- Task prompt -
List the four states in which, according to the column addressed to Pippa, voters approved or passed a measure in the election, and state briefly what each measure was.

- Given passage -
November 22nd, 2009
 

365 Gay: Opinion

Neff: Losing California. And Arkansas. And Florida.

, columnist, 365gay.com

Hello, Pippa,

Welcome to the world from your Aunt Lisa.

You arrived, the first child of my youngest brother and sister-in-law, just days before your country made history and elected Barack Obama to the White House.

Your mom tells me she senses you are a baby for change.

I hope change comes long before you reach voting age in 2026.

I hope change comes before you reach kindergarten.

Some votes made election day bittersweet for me, my partner, and so many of my friends and colleagues.

Unkind or uninformed people approved some very cruel propositions on Nov. 4.

In California, voters approved a measure to change their state constitution to revoke equal marriage rights.

In Arizona, too, a measure against marriage equality passed.

In Florida, where I live, voters approved a constitutional amendment to define marriage as the union of one man and one woman and invalidate any other “legal union that is treated as marriage or the substantial equivalent thereof.”

Arkansas voters approved perhaps the cruelest measure, one that prohibits unmarried people from adopting children or serving as foster parents. You don’t understand, Pippa, but children will be denied loving parents and safe homes because of this vote. And I know, in short time Pippa, you will know the value of your loving parents.

I think, if you hadn’t been born, I might be feeling rage today, some days now past the election.

My friends feel outrage.

Neighbors and acquaintances I encouraged to vote “no” feel outrage.

I feel differently.

I feel sadness over the loss, especially in California, where couples earlier this year had made their marriages legal, and disappointment in those who voted “yes” because they believe foolish lies and myths and because they simply must be so selfish.

But I feel proud of those who voted “no,” especially the straight allies who high-fived me in the supermarket and said, “I’m with you,” and who cried on election night when the numbers rolled across their TV screens.

I feel optimistic, too, because of the bigger American vote on Nov. 4, because of the energy behind that vote and because of the mandate for change that vote delivered.

Maybe, Pippa, I feel an obligation to be optimistic for you, to convince you that I believe in change, that “Yes we can.”

On election night, in a park not far from where you live, the first president you will know and my new president addressed a global audience. You probably were sleeping then, perhaps in the arms of your mother or father as they watched President-elect Obama speak.

- Records provided -
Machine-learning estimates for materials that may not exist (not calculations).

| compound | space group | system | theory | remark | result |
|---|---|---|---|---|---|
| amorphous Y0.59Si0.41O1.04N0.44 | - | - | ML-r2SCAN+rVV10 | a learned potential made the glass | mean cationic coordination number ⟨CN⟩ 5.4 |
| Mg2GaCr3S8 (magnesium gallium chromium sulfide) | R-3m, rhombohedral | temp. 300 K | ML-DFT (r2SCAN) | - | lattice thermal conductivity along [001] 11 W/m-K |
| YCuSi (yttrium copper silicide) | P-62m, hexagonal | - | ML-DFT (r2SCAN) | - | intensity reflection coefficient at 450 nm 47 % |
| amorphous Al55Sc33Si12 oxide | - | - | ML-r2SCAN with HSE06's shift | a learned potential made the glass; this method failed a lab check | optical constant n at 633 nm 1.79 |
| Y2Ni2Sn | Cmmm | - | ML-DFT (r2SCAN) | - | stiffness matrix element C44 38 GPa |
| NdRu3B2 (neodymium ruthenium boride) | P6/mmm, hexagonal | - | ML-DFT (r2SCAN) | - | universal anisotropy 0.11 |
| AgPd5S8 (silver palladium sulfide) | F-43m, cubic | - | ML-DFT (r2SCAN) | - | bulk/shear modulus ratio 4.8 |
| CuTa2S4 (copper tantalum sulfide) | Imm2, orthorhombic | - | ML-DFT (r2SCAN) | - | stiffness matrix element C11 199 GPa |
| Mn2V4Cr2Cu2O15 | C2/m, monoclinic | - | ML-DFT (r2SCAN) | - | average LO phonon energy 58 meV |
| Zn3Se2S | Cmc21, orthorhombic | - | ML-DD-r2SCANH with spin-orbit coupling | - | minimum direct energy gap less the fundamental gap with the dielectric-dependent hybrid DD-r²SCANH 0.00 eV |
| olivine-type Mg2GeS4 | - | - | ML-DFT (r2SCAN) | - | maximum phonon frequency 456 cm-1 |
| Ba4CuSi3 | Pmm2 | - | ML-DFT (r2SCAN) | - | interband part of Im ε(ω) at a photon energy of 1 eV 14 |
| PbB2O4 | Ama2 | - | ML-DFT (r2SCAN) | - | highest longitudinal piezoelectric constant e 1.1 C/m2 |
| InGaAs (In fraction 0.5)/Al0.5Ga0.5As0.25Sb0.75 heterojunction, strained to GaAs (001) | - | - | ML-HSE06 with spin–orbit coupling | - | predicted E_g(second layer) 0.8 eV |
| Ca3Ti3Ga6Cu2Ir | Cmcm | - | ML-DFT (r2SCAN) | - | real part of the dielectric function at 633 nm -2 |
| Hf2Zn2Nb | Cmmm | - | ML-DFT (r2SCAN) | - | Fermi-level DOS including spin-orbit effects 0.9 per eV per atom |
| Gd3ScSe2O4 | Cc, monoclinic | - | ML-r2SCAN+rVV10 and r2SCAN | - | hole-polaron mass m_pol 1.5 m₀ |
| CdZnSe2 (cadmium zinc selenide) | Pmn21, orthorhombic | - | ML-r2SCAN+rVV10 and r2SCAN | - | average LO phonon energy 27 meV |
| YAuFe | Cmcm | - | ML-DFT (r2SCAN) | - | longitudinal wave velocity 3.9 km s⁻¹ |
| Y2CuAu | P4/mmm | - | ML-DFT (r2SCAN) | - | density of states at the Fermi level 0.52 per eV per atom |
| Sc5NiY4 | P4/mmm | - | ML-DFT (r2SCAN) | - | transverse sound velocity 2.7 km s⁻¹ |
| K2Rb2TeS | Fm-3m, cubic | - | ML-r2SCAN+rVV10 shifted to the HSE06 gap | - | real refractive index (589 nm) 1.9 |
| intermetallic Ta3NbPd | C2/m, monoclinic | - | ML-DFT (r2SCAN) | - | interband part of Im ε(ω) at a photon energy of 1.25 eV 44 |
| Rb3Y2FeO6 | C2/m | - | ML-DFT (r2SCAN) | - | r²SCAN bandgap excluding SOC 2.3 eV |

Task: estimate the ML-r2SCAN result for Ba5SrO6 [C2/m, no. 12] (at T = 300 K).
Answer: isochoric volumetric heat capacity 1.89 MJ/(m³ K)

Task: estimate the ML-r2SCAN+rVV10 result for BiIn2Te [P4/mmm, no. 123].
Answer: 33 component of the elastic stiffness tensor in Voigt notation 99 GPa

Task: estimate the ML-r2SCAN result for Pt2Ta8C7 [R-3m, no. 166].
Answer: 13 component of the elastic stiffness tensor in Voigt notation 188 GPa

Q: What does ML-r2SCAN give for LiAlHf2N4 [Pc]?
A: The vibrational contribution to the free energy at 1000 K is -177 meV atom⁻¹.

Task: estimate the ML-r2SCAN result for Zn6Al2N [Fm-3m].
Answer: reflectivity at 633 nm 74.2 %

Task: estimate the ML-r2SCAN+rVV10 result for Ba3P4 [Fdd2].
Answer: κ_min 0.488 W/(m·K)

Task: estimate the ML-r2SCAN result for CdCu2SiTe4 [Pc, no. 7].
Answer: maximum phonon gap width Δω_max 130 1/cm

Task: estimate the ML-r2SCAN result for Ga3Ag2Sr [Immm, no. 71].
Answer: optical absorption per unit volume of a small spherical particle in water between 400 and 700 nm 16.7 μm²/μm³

- Answer -
The four states are:
- California: a measure to change the state constitution to revoke equal marriage rights.
- Arizona: a measure against marriage equality.
- Florida: a constitutional amendment to define marriage as the union of one man and one woman and invalidate any other "legal union that is treated as marriage or the substantial equivalent thereof."
- Arkansas: a measure that prohibits unmarried people from adopting children or serving as foster parents.